# Provided text

=== Section Start ===

Parliamentarians agree an eight per cent pay hike during tough economic times was not a good idea.
The B.C. legislature in Victoria on Dec. 8, 2022. ADRIAN LAM, TIMES COLONIST

In a rare united front, all B.C. MLAs voted in favour of a motion on Tuesday not to accept an inflation-based pay hike in 2023, settling instead for no wage increase next year.

Opposition House Leader Todd Stone said that since 2000, the rate of wage increase for MLAs has been set at the rate of inflation, which has generally been around two per cent.

However, over the past nine months, the rate of inflation has soared and now sits at around eight per cent. This means that the average $115,000 wage for an MLA would have risen to around $125,000 in 2023.

Stone said MLAs had received thousands of emails over the past few months from British Columbians outraged by the idea of these inflation-based wage hikes.

As a result, Stone introduced a motion to direct legislative assembly staff to withhold the administration of the statutory inflation-based increase to basic compensation set for April 1 “until such time that a statutory change in this regard may be brought forward to the legislative assembly’s consideration.”

Stone said this would result in no wage increase in 2023.

He said that what happens in 2024 would depend on what the inflation rate was at that point, particularly whether it has fallen back down to the usual range.

=== Section End ===

Using the article on MLA pay, decide whether each statement below agrees with it. Reply yes or no for each, and quote the deciding words exactly.
1. Some B.C. MLAs voted against the motion not to accept the pay hike.
2. The rate of wage increase for MLAs has been set at the rate of inflation since 2000.
3. The statutory increase to basic compensation was set for April 1.

# Supplied data
=== Section Start ===

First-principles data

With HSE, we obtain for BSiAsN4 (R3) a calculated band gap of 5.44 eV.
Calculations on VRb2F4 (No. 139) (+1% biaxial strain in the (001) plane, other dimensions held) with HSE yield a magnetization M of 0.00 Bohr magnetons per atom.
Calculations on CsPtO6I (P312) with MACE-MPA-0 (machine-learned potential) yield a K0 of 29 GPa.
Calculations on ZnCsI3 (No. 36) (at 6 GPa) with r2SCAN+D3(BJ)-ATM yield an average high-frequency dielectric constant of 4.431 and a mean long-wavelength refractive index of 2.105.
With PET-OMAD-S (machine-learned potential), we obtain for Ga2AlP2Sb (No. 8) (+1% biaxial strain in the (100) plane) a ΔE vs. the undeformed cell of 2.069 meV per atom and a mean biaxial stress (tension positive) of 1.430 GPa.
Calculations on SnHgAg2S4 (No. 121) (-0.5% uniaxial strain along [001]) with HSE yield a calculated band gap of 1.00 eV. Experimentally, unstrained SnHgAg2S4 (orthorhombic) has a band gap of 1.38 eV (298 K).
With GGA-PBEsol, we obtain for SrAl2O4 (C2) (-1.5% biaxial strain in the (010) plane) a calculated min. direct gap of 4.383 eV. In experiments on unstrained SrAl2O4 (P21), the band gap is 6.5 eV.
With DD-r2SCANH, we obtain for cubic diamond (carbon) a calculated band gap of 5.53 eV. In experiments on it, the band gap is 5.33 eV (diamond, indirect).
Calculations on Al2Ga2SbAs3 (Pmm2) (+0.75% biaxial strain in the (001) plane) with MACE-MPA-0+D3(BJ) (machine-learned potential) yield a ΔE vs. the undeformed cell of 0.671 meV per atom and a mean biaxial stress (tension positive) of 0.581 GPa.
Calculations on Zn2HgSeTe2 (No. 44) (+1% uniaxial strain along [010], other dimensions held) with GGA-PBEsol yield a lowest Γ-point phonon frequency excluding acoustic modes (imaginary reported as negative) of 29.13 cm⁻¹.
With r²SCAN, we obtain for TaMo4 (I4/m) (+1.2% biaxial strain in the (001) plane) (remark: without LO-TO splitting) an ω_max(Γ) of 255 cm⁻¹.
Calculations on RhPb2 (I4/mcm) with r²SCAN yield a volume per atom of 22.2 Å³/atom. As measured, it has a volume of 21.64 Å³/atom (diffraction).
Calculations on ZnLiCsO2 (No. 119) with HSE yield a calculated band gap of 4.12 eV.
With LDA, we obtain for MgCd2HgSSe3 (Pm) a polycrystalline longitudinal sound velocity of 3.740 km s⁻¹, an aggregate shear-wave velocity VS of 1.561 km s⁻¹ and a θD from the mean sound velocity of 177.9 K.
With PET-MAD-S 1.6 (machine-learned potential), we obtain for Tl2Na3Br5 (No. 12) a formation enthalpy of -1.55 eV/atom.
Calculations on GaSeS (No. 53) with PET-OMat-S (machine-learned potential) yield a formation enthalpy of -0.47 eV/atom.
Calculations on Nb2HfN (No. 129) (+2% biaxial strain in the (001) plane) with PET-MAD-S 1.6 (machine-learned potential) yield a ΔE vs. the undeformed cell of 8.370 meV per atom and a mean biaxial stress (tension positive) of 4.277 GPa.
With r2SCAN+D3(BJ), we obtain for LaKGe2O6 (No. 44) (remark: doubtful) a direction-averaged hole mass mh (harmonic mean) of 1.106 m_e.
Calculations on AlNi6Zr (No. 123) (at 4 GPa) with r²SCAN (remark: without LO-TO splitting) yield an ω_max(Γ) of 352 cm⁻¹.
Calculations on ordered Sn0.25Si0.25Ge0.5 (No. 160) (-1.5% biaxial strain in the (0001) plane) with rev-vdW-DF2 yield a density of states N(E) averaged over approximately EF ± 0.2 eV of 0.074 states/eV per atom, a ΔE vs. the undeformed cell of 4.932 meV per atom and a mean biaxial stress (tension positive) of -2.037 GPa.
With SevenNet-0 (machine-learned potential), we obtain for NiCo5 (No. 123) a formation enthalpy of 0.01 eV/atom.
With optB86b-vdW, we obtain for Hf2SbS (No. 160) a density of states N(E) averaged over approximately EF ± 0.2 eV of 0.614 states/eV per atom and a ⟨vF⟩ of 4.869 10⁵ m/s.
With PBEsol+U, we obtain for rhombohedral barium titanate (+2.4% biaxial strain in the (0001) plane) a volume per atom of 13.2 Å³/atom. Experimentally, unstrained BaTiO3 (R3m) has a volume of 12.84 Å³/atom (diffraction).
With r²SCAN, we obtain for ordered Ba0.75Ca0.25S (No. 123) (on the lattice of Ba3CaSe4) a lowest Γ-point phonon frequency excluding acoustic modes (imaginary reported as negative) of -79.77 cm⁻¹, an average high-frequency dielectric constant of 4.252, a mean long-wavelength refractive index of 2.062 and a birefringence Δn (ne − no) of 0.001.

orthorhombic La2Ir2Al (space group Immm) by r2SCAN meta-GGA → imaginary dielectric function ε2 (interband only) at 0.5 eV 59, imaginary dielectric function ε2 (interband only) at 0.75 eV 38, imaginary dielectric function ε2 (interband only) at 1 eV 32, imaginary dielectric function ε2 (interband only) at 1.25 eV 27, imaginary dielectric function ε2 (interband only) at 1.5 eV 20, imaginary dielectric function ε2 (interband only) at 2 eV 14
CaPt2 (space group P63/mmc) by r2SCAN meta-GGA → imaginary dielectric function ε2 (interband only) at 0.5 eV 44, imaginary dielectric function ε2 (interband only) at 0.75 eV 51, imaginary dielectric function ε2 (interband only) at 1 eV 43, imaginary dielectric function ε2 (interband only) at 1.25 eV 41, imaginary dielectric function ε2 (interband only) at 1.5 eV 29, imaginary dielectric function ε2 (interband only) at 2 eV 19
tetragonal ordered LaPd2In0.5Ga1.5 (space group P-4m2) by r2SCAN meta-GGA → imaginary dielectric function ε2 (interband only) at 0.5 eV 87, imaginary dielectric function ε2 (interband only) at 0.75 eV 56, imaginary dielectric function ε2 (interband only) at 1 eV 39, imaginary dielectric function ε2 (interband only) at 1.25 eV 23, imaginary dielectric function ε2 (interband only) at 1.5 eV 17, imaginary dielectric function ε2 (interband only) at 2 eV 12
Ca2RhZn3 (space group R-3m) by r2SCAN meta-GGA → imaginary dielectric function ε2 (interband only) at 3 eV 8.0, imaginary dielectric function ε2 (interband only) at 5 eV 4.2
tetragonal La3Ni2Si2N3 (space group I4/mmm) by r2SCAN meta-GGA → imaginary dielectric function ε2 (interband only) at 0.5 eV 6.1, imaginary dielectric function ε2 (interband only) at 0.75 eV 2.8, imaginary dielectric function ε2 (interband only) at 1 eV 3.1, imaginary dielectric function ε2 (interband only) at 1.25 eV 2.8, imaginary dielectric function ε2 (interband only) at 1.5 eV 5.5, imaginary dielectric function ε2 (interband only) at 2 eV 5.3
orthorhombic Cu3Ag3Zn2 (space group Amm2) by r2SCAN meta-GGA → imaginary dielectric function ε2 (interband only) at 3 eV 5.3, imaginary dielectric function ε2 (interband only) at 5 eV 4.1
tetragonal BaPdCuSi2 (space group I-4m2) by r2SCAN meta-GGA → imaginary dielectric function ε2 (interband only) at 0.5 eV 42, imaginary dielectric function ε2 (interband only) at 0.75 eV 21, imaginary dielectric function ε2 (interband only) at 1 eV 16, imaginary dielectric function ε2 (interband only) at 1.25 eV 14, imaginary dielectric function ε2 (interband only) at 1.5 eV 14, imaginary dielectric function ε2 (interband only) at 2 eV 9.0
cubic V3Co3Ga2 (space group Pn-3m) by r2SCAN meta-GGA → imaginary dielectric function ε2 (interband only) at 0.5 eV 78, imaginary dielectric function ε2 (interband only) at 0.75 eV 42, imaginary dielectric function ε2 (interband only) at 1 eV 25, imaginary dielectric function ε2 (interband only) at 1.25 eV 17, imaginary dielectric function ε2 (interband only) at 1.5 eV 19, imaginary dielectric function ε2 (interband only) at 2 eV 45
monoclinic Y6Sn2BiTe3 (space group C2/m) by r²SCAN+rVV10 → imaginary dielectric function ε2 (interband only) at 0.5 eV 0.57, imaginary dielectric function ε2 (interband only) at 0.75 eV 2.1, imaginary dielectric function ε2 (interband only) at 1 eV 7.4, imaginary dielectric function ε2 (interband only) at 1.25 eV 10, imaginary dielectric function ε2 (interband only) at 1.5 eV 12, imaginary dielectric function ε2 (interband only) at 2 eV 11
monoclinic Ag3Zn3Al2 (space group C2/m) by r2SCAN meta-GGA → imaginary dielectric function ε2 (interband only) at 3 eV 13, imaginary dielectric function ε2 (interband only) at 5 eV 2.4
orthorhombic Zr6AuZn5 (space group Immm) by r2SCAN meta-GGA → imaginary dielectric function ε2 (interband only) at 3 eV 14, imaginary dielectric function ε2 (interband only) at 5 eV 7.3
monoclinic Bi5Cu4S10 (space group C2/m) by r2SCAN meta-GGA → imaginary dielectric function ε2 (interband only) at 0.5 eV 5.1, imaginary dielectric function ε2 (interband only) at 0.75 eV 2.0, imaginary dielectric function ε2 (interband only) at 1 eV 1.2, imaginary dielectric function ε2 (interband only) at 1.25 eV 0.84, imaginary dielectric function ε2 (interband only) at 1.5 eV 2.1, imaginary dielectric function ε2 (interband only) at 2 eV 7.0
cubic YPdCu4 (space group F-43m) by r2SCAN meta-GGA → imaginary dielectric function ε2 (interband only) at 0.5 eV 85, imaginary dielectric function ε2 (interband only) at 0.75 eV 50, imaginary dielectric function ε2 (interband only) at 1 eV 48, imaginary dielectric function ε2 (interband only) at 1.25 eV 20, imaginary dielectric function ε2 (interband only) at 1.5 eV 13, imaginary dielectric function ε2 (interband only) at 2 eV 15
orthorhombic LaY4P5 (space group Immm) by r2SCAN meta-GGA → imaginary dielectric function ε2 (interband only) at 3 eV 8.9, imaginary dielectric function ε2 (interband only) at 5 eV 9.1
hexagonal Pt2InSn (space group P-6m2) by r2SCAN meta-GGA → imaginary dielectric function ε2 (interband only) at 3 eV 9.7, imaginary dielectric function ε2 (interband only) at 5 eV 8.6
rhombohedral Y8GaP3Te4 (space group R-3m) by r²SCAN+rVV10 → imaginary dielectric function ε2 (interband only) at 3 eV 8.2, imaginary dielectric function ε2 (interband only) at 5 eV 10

=== Section End ===

# Answer to the exercise
1. No: "all B.C. MLAs voted in favour of a motion on Tuesday not to accept an inflation-based pay hike in 2023"
2. Yes: "since 2000, the rate of wage increase for MLAs has been set at the rate of inflation"
3. Yes: "the statutory inflation-based increase to basic compensation set for April 1"